I was the fat ass kid all through school. After high school I got a wake up call by doing something I can’t really remember at the moment. I was over 300 pounds. Now I’m at 205 around 17% bf still a long ways to go.

[quote]Outrage247 wrote:
I was the fat ass kid all through school. After high school I got a wake up call by doing something I can’t really remember at the moment. [/quote]

Is it me or are all the stories about people being once fat or extremely skinny, then totally changing their lives through weight training. Thats cool.

I bet when you see people you used to go to school with, they think wow, he looks hyoooooj, ‘I used to pick on him(insert whatever was bad from being bigger/smaller)’.

I think the best thing I gained was confidence. I walked into the gym shitting my pants, not uderstanding what to do, thinking, OMG, hes big, but I found T-Nation, and my confidence around people in general has increased.
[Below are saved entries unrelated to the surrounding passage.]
Pd<sub>3</sub>IrLa<sub>2</sub>Ge<sub>4</sub> (P-4m2) by r²SCAN -> modulus of rigidity (G) 34.3 GPa, Young's modulus (Y) 94.2 GPa, Poisson ratio 0.37, mass per unit volume 9.32 g/cm3, B 123 GPa, Ranganathan–Ostoja-Starzewski anisotropy index 2.5
GaPt<sub>4</sub>V<sub>5</sub> (P4/mmm) by r²SCAN -> modulus of rigidity (G) 121 GPa, Young's modulus (Y) 301 GPa, Poisson ratio 0.24, mass per unit volume 12.9 g/cm3, B 197 GPa, Ranganathan–Ostoja-Starzewski anisotropy index 1.1
C12H24Br2CaN6O7 (C2) by r²SCAN+rVV10 -> modulus of rigidity (G) 6.3 GPa, Young's modulus (Y) 17.0 GPa, Poisson ratio 0.34, mass per unit volume 1.82 g/cm3, B 16.9 GPa, Ranganathan–Ostoja-Starzewski anisotropy index 1.3
Ba2Ag(BO3)2 (C2/m) by r²SCAN -> modulus of rigidity (G) 27.2 GPa, Young's modulus (Y) 72.0 GPa, Poisson ratio 0.32, mass per unit volume 5.27 g/cm3, B 58.6 GPa, Ranganathan–Ostoja-Starzewski anisotropy index 1.5
AlCu<sub>5</sub>Pt<sub>4</sub> (P-1) by r²SCAN -> modulus of rigidity (G) 62.7 GPa, Young's modulus (Y) 171 GPa, Poisson ratio 0.36, mass per unit volume 14.1 g/cm3, B 203 GPa, Ranganathan–Ostoja-Starzewski anisotropy index 2.2
1T-TiSe2 (P-3m1) by r²SCAN+rVV10 -> modulus of rigidity (G) 25.1 GPa, Young's modulus (Y) 61.2 GPa, Poisson ratio 0.22, mass per unit volume 5.17 g/cm3, B 30.8 GPa, Ranganathan–Ostoja-Starzewski anisotropy index 2.6 [measured: density 5.26 g/cm³ (hexagonal)]
NiBaS<sub>2</sub> (Cmcm) by r²SCAN -> modulus of rigidity (G) 25.0 GPa, Young's modulus (Y) 64.1 GPa, Poisson ratio 0.28, mass per unit volume 4.50 g/cm3, B 48.8 GPa, Ranganathan–Ostoja-Starzewski anisotropy index 0.34 [measured: NiBaS2 (tetragonal, P4/nmm): density 4.94 g/cm³ (single crystal, directly measured density)]
Sn<sub>3</sub>GeS<sub>4</sub> (Pm) by r²SCAN+rVV10 -> modulus of rigidity (G) 22.5 GPa, Young's modulus (Y) 54.7 GPa, Poisson ratio 0.22, mass per unit volume 4.89 g/cm3, B 29.8 GPa, Ranganathan–Ostoja-Starzewski anisotropy index 1.6
Al<sub>7</sub>Cu<sub>5</sub>Mg (Imm2) by r²SCAN -> modulus of rigidity (G) 58.4 GPa, Young's modulus (Y) 150 GPa, Poisson ratio 0.28, mass per unit volume 4.74 g/cm3, B 113 GPa, Ranganathan–Ostoja-Starzewski anisotropy index 0.04
IrHfSc<sub>2</sub> (Cmcm) by r²SCAN -> modulus of rigidity (G) 30.6 GPa, Young's modulus (Y) 82.1 GPa, Poisson ratio 0.34, mass per unit volume 9.12 g/cm3, B 85.6 GPa, Ranganathan–Ostoja-Starzewski anisotropy index 2.0
NiMnV<sub>6</sub> (Pm-3) by r²SCAN -> modulus of rigidity (G) 102 GPa, Young's modulus (Y) 257 GPa, Poisson ratio 0.26, mass per unit volume 6.87 g/cm3, B 181 GPa, Ranganathan–Ostoja-Starzewski anisotropy index 0.18
Au<sub>7</sub>Ag<sub>4</sub>Pd (P-1) by r²SCAN -> modulus of rigidity (G) 30.5 GPa, Young's modulus (Y) 85.2 GPa, Poisson ratio 0.40, mass per unit volume 15.4 g/cm3, B 138 GPa, Ranganathan–Ostoja-Starzewski anisotropy index 0.95
Al<sub>3</sub>Nb<sub>2</sub>Ti<sub>3</sub> (Immm) by r²SCAN -> modulus of rigidity (G) 59.5 GPa, Young's modulus (Y) 155 GPa, Poisson ratio 0.30, mass per unit volume 5.09 g/cm3, B 129 GPa, Ranganathan–Ostoja-Starzewski anisotropy index 3.1
Mg2RhIr (Fm-3m) by r²SCAN -> modulus of rigidity (G) 71.7 GPa, Young's modulus (Y) 184 GPa, Poisson ratio 0.29, mass per unit volume 9.67 g/cm3, B 143 GPa, Ranganathan–Ostoja-Starzewski anisotropy index 0.46
Mo<sub>2</sub>SmSbO<sub>9</sub> (C2/c) by r²SCAN -> modulus of rigidity (G) 27.0 GPa, Young's modulus (Y) 68.6 GPa, Poisson ratio 0.27, mass per unit volume 4.81 g/cm3, B 48.0 GPa, Ranganathan–Ostoja-Starzewski anisotropy index 0.49
Hf5Zr (P-62m) by r²SCAN -> modulus of rigidity (G) 58.0 GPa, Young's modulus (Y) 148 GPa, Poisson ratio 0.27, mass per unit volume 12.1 g/cm3, B 108 GPa, Ranganathan–Ostoja-Starzewski anisotropy index 0.02
Ir<sub>5</sub>CoMg<sub>2</sub>B<sub>2</sub> (P4/mbm) by r²SCAN -> modulus of rigidity (G) 103 GPa, Young's modulus (Y) 271 GPa, Poisson ratio 0.31, mass per unit volume 14.2 g/cm3, B 236 GPa, Ranganathan–Ostoja-Starzewski anisotropy index 0.41
MoRu2B4 (Immm) by r²SCAN -> modulus of rigidity (G) 162 GPa, Young's modulus (Y) 417 GPa, Poisson ratio 0.29, mass per unit volume 8.77 g/cm3, B 327 GPa, Ranganathan–Ostoja-Starzewski anisotropy index 0.10
MnYC<sub>2</sub> (Cmcm) by r²SCAN -> modulus of rigidity (G) 118 GPa, Young's modulus (Y) 289 GPa, Poisson ratio 0.22, mass per unit volume 5.74 g/cm3, B 169 GPa, Ranganathan–Ostoja-Starzewski anisotropy index 0.74
AlBa<sub>2</sub>Ge<sub>2</sub> (Ibam) by r²SCAN -> modulus of rigidity (G) 17.4 GPa, Young's modulus (Y) 44.7 GPa, Poisson ratio 0.28, mass per unit volume 4.61 g/cm3, B 34.1 GPa, Ranganathan–Ostoja-Starzewski anisotropy index 0.38
Al<sub>3</sub>Pd<sub>4</sub>Ge (R3) by r²SCAN -> modulus of rigidity (G) 69.9 GPa, Young's modulus (Y) 183 GPa, Poisson ratio 0.31, mass per unit volume 8.25 g/cm3, B 161 GPa, Ranganathan–Ostoja-Starzewski anisotropy index 0.05
C<sub>30</sub>H<sub>32</sub>Cl<sub>2</sub>Cu<sub>2</sub>N<sub>6</sub>O<sub>2</sub>S<sub>2</sub> (C2/m) by r²SCAN+rVV10 -> modulus of rigidity (G) 8.5 GPa, Young's modulus (Y) 22.0 GPa, Poisson ratio 0.30, mass per unit volume 1.75 g/cm3, B 13.3 GPa, Ranganathan–Ostoja-Starzewski anisotropy index 3.6
LaNiO3 (R-3c) by r²SCAN+U -> modulus of rigidity (G) 75.9 GPa, Young's modulus (Y) 199 GPa, Poisson ratio 0.31, mass per unit volume 7.16 g/cm3, B 173 GPa, Ranganathan–Ostoja-Starzewski anisotropy index 0.28 [measured: density 7.212 g/cm³ (perovskite, from unit-cell volume), bulk modulus 188 GPa (powder, room-temperature measurement)]
RhCa<sub>3</sub>Si<sub>3</sub> (Cmcm) by r²SCAN -> modulus of rigidity (G) 46.7 GPa, Young's modulus (Y) 116 GPa, Poisson ratio 0.24, mass per unit volume 3.47 g/cm3, B 73.5 GPa, Ranganathan–Ostoja-Starzewski anisotropy index 0.37
Sr<sub>2</sub>SbCl (I4<sub>1</sub>/amd) by r²SCAN+rVV10 -> modulus of rigidity (G) 19.6 GPa, Young's modulus (Y) 48.5 GPa, Poisson ratio 0.23, mass per unit volume 4.06 g/cm3, B 29.3 GPa, Ranganathan–Ostoja-Starzewski anisotropy index 0.90
Zn<sub>4</sub>PtRhSi<sub>2</sub> (P-6m2) by r²SCAN -> modulus of rigidity (G) 60.3 GPa, Young's modulus (Y) 160 GPa, Poisson ratio 0.32, mass per unit volume 8.68 g/cm3, B 148 GPa, Ranganathan–Ostoja-Starzewski anisotropy index 0.88
PdNi<sub>4</sub>Sc<sub>5</sub> (P4/mmm) by r²SCAN -> modulus of rigidity (G) 47.8 GPa, Young's modulus (Y) 126 GPa, Poisson ratio 0.32, mass per unit volume 5.86 g/cm3, B 118 GPa, Ranganathan–Ostoja-Starzewski anisotropy index 0.00
NiSi3P4 (I-42m) by r²SCAN -> modulus of rigidity (G) 70.5 GPa, Young's modulus (Y) 176 GPa, Poisson ratio 0.25, mass per unit volume 3.20 g/cm3, B 116 GPa, Ranganathan–Ostoja-Starzewski anisotropy index 0.36
vanadium oxydifluoride (P1) by r²SCAN+U -> modulus of rigidity (G) 45.4 GPa, Young's modulus (Y) 90.6 GPa, Poisson ratio 0.00, mass per unit volume 3.50 g/cm3, B 23.4 GPa, Ranganathan–Ostoja-Starzewski anisotropy index 2.7 [measured: VOF2 (phase not stated): density 3.396 g/cm³ (293 K, pycnometry)]
black phosphorus (Cmce) by r²SCAN+rVV10 -> modulus of rigidity (G) 22.5 GPa, Young's modulus (Y) 55.5 GPa, Poisson ratio 0.23, mass per unit volume 2.61 g/cm3, B 25.0 GPa, Ranganathan–Ostoja-Starzewski anisotropy index 12 [measured: Young's modulus 46 GPa (black phosphorus, suspended few-layer flakes 4-30 nm thick, in high vacuum, AFM nanoindentation), density 2.62 g/cm³ (black, 298 K), bulk modulus 30.4 GPa (black, 298 K, isothermal); P (white, I-43m): shear modulus 1.77 GPa, Poisson's ratio 0.335]
AlSeO<sub>4</sub>F (C2/c) by r²SCAN -> modulus of rigidity (G) 46.9 GPa, Young's modulus (Y) 118 GPa, Poisson ratio 0.25, mass per unit volume 3.74 g/cm3, B 76.9 GPa, Ranganathan–Ostoja-Starzewski anisotropy index 0.97
Pd<sub>2</sub>Sr<sub>2</sub>Ba (P4/mbm) by r²SCAN -> modulus of rigidity (G) 16.9 GPa, Young's modulus (Y) 43.1 GPa, Poisson ratio 0.27, mass per unit volume 5.57 g/cm3, B 31.5 GPa, Ranganathan–Ostoja-Starzewski anisotropy index 0.15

I started to ‘shut up and lift’, and my confidence around other people than my friends increased, as I did not care anymore what they thought of my lifts.

I’ve also gone from 14in arms to 16 3/4 arms. Thats awsome for me as I feel better about myself (I was 190lb, 6,2, but never fat, I just looked skinny, now I have some slabs of muscle at just over 200lb).
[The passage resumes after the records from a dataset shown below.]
Computed values

We ran HSE06 on a W dopant on a Ti site (W_Ti) in monoclinic Nb5Ti [C2/m] (1 in 4) and found that its substitutional energy is -0.26 eV.
When a Ta dopant on a Pb site (Ta_Pb) in rocksalt PbSe (1 in 16) is calculated with r²SCAN, the substitutional energy is 2.62 eV.
We ran HSE06 on the (10-10) surface of hexagonal InPdPtLa [P63mc] (8.0 Å film) and found that its theoretical bandgap energy is 0.00 eV.
We ran SOGGA11 on Zn substituting for Al (14-fold site) in IrCuAl2 [Cmme] (1 in 24) and found that its N(E) within ~0.4 eV of EF is 0.062 states/eV per atom.
We ran BLYP on tetragonal In8RhSc2 [P4/mmm] and found that its N(E) within ~0.4 eV of EF is 0.399 states/eV per atom.
When a Nb dopant on a Ti site (Nb_Ti) (next to 6 Ge) in hexagonal Ti3SiGe2 [P63/mmc] (1 in 18) is calculated with PBEsol, the substitutional energy is 0.58 eV.
We ran PBEsol on a Sn dopant on a Sb site (Sn_Sb) (site 6 of 8) in triclinic Al3Ga3In2Sb8 [P1] (1 in 16) and found that its substitutional energy is 0.53 eV.
When a Sn dopant on a Si site (Sn_Si) (4-fold site) in rhombohedral PdCoGe2Si2 [R3m] (1 in 8) is calculated with optB86b-vdW, the N(E) within ~0.4 eV of EF is 0.342 states/eV per atom.
We ran PBEsol+DMFT on a (110) film of FeIr4Zn (about 8 Å thick) (remark: not the ground state) and found that its largest persistent d-electron local moment in the paramagnet is 2.192 Bohr magnetons and its maximum instantaneous local moment of a d shell is 2.598 Bohr magnetons.
We ran r²SCAN on trigonal AlMo2WN4 [P3m1] and found that its formation energy from the elements is -0.49 eV per atom.
We ran r²SCAN on the (110) surface of monoclinic PdCsBr3 [C2/c] (12.7 Å film) and found that its EA is 4.08 eV.
We ran PBEsol on a B dopant on a C site (B_C) (site 3 of 3) in orthorhombic Si6C5Ge [C222] (1 in 20) and found that its substitutional energy is 0.58 eV.
When tetragonal IrSrGe3 [I4mm] is calculated with HSE06, the theoretical bandgap energy is 0.00 eV.
We ran HSE06+D3(BJ) on W3S4Te2 [Cm] and found that its theoretical largest Eg near the Fermi energy is 1.302 eV and its theoretical HOMO-LUMO energy gap ΔEHL is 1.302 eV.
When the (001) surface of cubic SiN2 [Pa-3] (4.4 Å film) is calculated with r²SCAN, the surface formation energy is 2.35 J/m².
We ran r²SCAN on a slab cut parallel to the (010) plane of Ag3O4 (about 9 Å thick, with C for the outermost O) and found that its workfunction is 4.49 eV.
When a free-standing 2D crystal of Mo4Te5Se2S is calculated with WC (remark: doubtful: it includes the strain energy of another functional's geometry), the mixing energy relative to isostructural Mo2SeS3 and Mo2Te3Se sheets is -2.707 meV atom⁻¹.
When orthorhombic Ru2Co3Ir4 [Imm2] is calculated with PET-OMat-S (machine-learned potential), the bulk modulus K is 226 GPa.
We ran LAK on K2TlFeO4 [I-4] (remark: not the ground state) and found that its theoretical largest Eg near the Fermi energy is 0.814 eV and its theoretical HOMO-LUMO energy gap ΔEHL is 0.814 eV.
When the (110) surface of tetragonal Fe4Mo [I4/m] (9.0 Å film) is calculated with EAM (force field), the surface formation energy is 1.76 J/m².
When a neutral Ga vacancy (site 4 of 4) in Ga2BP3 [P3m1] (48-atom cell, from the pure elements) is calculated with HSE06 (remark: doubtful: it includes the strain energy of another functional's geometry), the formation energy is 4.18 eV.
We ran r²SCAN on a neutral Ca monovacancy (V_Ca) in rhombohedral ZnPd3Ca2 [R-3m] (24-atom cell) and found that its N(E) within ~0.4 eV of EF is 0.329 states/eV per atom.
We ran HSEsol on the (10-10) surface of hexagonal OsScGe [P-62m] (18.0 Å film) and found that its N(E) within ~0.2 eV of EF is 0.195 states/eV per atom.
We ran TASK on the (0001) surface of Rh3Pt [P63/mmc] (4.4 Å film) and found that its workfunction is 4.92 eV.
When a Ti dopant on a vanadium site (Ti_V) (site 1 of 2) in tetragonal Rh5MoV4 [P4/mmm] (25% Ti) is calculated with HSE06, the N(E) within ~0.4 eV of EF is 0.746 states/eV per atom.
When a Hf dopant on a Ti site (Hf_Ti) in tetragonal Al5RuTi [P4/mmm] (1 in 4) is calculated with r2SCAN-L, the N(E) within ~0.4 eV of EF is 0.408 states/eV per atom.
We ran r²SCAN on a neutral Y vacancy in YCuSi [P63/mmc] (24-atom cell, from the pure elements) and found that its formation energy is 4.67 eV.
We ran r²SCAN on monoclinic OsSbTe [P21/c] and found that its formation energy from the elements is -0.13 eV per atom.
We ran r²SCAN on InAlGa2As2P2 [Pm] and found that its mixing enthalpy with respect to Pmm2 InGa3As2P2 and Pmm2 InAl3As2P2 is 0.506 meV atom⁻¹.
When a neutral Pd-on-Co antisite defect (Pd_Co) in tetragonal PdCoLa2C [P4/mmm] (30-atom cell, from the pure elements) is calculated with MACE-MPA-0 (machine-learned potential), the formation energy is 0.39 eV.
When orthorhombic AlMoGe [Fmm2] is calculated with optB88-vdW, the N(E) within ~0.4 eV of EF is 0.627 states/eV per atom.
We ran BEEF-vdW on Ba3NiSb2O9 [P-3m1] and found that its maximum site-projected spin moment is 1.595 Bohr magnetons.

Well, I’m an idiot, I can’t remember how to unquote something, lol.

Before I started lifting, I had more money because I wasnt spending all of it on food and new pants.

Shit, I was never really into sports. As a matter of fact, I joined the track and field team with some friends just to be able to gain access to my high school gym back in the day. Before that, my mom had a 10lb dumbbell and I always loved lifting that thing, always imagining I would someday have huge arms.

I always loved curling and doing db military presses. All I had were interchangable db’s back then. I was still 13-15 years old. By the time I got into track and field for shotput, my bench was so weak at around 115lbs. I started learning the powerlifts and was hooked.

I too played games way too often when I was young, usually with a bag of chips. I remmeber I was 5’1 150lbs at 13 and 28% BF. When I entered in College I was around 145lbs and fairly lean. I was pretty nerdy and had a lack of self confidence. Hell, bigger kids were fucking scary in middle school. When I had 2 50lb db’s I started lifting and getting bigger without even giving a shit about my nutrition.

Then by college freshman year, I really dedicated myself to eating a lot with proper timing. Now I’m a sophomore and I’m hoping to set some records in powerlifting in the future or at least deadlift 3x my weight Squat 2.5x my weight and bench 2x my weight someday. It’s the best natural high I’ve ever had getting bigger and feeling the “pump.” It’s just something that can’t be explained through words. It feels amazing and I love eating right to get bigger. I went from 145lbs to 190lbs in about a year and a half at 5’8 almost 19yo.

I love everything about it. The struggle and pain at times only makes the reward much more worthwhile.

The confidence gained and the fact that it’s a crazy hobby no one will really understand makes working out all worthwhile. Girls in my dorm always ask me why I’m always cooking food on my Foreman Grill in the kitchen, wondering how I’m able to eat 6 meals a day. Stuff like that drives me too, but for the most part I just love everything with lifting with nutrition.